• To do: Once the line with "atom 39.2 Å³/atom" is found in the entries below, print it and each following line exactly, stopping after the line with "First-principles data"; print nothing else.

[Given records Boundary: Start]

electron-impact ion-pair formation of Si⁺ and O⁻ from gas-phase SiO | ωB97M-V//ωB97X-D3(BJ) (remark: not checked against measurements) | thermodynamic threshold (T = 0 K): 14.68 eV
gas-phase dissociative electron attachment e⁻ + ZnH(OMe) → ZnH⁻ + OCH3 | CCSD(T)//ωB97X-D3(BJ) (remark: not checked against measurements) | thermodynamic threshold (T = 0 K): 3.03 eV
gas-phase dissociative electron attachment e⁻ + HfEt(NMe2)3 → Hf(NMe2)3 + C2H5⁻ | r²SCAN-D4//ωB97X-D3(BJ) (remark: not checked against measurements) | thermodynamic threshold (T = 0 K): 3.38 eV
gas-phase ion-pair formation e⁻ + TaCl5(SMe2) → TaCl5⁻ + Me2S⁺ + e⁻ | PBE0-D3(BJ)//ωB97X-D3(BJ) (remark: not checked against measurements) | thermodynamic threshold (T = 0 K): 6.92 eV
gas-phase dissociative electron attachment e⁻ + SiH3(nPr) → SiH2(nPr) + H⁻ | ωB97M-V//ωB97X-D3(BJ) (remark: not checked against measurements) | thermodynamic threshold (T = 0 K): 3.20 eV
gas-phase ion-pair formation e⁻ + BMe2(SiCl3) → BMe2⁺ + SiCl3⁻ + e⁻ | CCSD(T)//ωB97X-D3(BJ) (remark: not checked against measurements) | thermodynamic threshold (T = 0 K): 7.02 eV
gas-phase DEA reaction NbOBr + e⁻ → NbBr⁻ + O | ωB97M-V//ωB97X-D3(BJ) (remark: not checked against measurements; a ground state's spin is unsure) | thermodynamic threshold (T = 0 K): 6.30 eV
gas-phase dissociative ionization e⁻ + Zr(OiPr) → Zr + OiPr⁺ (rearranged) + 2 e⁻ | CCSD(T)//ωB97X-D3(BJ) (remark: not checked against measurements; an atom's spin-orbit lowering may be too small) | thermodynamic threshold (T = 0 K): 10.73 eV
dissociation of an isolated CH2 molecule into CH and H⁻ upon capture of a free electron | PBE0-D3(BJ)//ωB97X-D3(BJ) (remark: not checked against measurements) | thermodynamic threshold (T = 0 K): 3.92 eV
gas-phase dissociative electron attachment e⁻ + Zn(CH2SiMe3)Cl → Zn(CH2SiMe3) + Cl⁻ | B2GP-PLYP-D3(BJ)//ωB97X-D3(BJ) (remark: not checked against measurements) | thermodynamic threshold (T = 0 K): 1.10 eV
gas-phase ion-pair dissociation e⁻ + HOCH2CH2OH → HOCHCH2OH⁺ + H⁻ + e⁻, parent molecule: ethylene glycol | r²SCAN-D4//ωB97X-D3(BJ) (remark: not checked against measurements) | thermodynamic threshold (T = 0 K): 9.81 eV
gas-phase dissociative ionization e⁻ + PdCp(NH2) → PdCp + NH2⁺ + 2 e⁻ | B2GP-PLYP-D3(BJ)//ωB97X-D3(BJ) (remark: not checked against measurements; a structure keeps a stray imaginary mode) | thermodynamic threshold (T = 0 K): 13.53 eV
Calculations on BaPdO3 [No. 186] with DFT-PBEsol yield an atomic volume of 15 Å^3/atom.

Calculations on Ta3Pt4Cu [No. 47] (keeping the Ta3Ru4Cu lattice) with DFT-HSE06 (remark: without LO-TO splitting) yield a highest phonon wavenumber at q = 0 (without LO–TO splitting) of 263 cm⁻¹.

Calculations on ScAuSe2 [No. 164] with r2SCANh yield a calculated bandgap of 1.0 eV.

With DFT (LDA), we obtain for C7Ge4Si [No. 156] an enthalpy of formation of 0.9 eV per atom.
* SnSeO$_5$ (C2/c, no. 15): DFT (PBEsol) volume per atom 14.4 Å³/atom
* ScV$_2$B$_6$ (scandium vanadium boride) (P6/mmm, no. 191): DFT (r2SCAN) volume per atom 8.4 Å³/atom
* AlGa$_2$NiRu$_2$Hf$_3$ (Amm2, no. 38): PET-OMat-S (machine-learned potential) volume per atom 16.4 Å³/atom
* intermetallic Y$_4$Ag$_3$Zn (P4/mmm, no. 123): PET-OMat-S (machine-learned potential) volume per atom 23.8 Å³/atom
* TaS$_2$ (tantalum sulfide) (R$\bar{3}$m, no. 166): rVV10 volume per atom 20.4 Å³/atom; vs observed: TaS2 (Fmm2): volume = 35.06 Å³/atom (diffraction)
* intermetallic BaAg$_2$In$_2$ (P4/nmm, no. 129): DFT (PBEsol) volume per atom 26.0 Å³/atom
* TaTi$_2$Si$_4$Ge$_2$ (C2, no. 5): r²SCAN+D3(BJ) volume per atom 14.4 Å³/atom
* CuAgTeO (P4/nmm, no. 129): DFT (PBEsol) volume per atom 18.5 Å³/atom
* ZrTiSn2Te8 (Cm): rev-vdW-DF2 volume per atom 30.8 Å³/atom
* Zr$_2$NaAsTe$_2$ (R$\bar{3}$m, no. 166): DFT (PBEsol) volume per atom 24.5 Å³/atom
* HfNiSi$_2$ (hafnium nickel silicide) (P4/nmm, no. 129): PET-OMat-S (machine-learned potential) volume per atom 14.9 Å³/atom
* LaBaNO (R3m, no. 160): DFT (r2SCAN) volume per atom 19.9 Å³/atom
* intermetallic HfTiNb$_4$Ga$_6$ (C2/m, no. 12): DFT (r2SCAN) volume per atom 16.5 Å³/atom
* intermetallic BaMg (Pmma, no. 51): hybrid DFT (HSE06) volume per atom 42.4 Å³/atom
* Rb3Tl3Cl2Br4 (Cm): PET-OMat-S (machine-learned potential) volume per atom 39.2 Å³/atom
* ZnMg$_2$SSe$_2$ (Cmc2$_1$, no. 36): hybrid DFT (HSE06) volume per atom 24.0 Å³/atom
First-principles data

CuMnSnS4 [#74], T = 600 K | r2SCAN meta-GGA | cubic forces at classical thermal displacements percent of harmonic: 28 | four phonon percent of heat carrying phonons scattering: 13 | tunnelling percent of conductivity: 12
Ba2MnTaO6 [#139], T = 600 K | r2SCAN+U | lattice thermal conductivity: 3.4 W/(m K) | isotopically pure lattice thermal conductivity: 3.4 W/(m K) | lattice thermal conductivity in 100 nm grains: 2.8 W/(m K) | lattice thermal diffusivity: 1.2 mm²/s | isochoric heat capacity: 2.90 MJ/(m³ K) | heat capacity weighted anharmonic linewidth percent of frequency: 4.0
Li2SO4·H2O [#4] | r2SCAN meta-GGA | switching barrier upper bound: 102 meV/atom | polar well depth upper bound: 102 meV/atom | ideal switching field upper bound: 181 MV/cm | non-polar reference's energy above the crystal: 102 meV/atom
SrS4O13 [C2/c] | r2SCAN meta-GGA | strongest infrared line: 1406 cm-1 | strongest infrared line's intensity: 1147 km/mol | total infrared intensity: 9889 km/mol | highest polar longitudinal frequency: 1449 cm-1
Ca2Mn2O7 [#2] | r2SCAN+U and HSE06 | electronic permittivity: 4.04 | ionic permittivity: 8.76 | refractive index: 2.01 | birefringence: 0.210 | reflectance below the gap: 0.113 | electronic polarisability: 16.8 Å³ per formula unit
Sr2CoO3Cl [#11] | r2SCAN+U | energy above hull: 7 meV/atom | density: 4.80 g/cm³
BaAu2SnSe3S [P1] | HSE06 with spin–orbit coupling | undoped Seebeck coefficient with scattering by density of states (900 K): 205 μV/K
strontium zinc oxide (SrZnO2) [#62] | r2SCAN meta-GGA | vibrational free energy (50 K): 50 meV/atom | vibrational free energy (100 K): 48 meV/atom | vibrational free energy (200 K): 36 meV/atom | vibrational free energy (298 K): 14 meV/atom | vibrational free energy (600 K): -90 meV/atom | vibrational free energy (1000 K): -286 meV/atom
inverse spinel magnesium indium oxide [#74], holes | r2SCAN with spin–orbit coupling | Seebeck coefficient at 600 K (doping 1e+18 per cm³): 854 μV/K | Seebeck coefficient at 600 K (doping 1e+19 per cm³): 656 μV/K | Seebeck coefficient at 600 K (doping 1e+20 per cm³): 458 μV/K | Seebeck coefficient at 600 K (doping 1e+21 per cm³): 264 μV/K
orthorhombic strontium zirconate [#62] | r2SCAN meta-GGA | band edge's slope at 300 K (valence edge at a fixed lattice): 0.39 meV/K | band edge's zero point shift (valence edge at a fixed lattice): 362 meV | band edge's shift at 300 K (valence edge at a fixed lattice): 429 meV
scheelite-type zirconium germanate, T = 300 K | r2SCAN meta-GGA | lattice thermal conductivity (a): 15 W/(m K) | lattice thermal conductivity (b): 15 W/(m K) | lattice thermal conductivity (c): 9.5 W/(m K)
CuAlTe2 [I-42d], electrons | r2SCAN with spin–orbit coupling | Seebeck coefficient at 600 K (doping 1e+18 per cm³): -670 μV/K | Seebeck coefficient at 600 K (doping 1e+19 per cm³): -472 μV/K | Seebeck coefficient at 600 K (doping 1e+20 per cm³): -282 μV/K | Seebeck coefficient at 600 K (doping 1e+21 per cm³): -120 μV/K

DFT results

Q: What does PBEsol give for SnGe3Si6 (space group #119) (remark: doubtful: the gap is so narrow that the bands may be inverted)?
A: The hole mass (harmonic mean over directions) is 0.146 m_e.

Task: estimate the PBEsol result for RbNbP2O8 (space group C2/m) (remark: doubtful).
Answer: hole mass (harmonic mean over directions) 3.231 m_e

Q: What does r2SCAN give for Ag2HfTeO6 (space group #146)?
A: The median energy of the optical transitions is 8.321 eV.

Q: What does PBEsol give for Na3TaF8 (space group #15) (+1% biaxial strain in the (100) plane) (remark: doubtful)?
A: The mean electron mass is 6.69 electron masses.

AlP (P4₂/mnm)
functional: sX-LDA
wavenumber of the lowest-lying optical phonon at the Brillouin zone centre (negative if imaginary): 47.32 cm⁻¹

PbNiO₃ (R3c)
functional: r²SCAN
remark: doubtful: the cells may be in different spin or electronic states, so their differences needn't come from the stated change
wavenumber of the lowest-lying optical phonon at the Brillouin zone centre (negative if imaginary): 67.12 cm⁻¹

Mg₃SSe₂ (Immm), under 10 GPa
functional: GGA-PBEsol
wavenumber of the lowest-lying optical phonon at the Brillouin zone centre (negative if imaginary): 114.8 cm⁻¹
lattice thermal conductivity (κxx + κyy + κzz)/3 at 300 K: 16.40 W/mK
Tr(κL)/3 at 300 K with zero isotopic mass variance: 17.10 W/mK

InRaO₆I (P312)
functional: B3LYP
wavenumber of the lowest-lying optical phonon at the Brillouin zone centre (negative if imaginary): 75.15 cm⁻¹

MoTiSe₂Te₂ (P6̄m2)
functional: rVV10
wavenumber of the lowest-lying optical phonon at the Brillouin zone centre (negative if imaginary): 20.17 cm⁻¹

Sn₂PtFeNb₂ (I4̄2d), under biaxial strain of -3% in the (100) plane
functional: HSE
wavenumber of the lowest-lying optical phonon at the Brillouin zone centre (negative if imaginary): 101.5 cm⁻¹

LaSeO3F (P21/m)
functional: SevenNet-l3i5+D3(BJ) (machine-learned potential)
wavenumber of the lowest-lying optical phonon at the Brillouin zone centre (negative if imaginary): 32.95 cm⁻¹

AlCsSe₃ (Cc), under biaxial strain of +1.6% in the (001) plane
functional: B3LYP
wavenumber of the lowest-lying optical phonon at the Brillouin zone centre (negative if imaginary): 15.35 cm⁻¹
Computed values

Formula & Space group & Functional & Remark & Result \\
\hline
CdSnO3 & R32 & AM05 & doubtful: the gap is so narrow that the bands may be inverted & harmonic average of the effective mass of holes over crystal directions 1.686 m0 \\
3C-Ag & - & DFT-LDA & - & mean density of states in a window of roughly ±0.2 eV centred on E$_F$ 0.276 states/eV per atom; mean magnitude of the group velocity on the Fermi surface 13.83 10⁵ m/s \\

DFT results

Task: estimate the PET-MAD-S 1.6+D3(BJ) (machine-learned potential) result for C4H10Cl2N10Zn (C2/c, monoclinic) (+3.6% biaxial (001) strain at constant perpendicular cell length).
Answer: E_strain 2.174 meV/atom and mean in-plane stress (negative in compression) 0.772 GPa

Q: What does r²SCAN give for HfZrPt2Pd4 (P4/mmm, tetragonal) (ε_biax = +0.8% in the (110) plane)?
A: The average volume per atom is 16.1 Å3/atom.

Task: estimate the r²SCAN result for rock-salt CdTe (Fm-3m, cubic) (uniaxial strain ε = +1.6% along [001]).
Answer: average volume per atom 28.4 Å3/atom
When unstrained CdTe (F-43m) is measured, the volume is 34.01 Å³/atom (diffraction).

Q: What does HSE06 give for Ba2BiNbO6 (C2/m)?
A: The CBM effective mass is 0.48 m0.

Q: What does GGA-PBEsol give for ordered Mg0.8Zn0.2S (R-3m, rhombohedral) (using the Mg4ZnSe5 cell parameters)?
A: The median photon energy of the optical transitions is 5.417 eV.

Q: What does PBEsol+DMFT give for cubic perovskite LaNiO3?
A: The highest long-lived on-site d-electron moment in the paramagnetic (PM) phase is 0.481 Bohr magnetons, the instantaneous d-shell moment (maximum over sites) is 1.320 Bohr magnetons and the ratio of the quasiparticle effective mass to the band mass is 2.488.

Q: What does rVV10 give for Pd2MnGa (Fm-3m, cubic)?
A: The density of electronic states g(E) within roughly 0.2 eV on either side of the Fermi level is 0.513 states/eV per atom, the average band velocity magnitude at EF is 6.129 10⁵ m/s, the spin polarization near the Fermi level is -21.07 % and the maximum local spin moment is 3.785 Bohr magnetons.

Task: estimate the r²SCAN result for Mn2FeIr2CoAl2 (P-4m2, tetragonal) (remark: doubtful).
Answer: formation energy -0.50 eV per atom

[Given records Boundary: End]

• Exercise solution:
* Rb3Tl3Cl2Br4 (Cm): PET-OMat-S (machine-learned potential) volume per atom 39.2 Å³/atom
* ZnMg$_2$SSe$_2$ (Cmc2$_1$, no. 36): hybrid DFT (HSE06) volume per atom 24.0 Å³/atom
First-principles data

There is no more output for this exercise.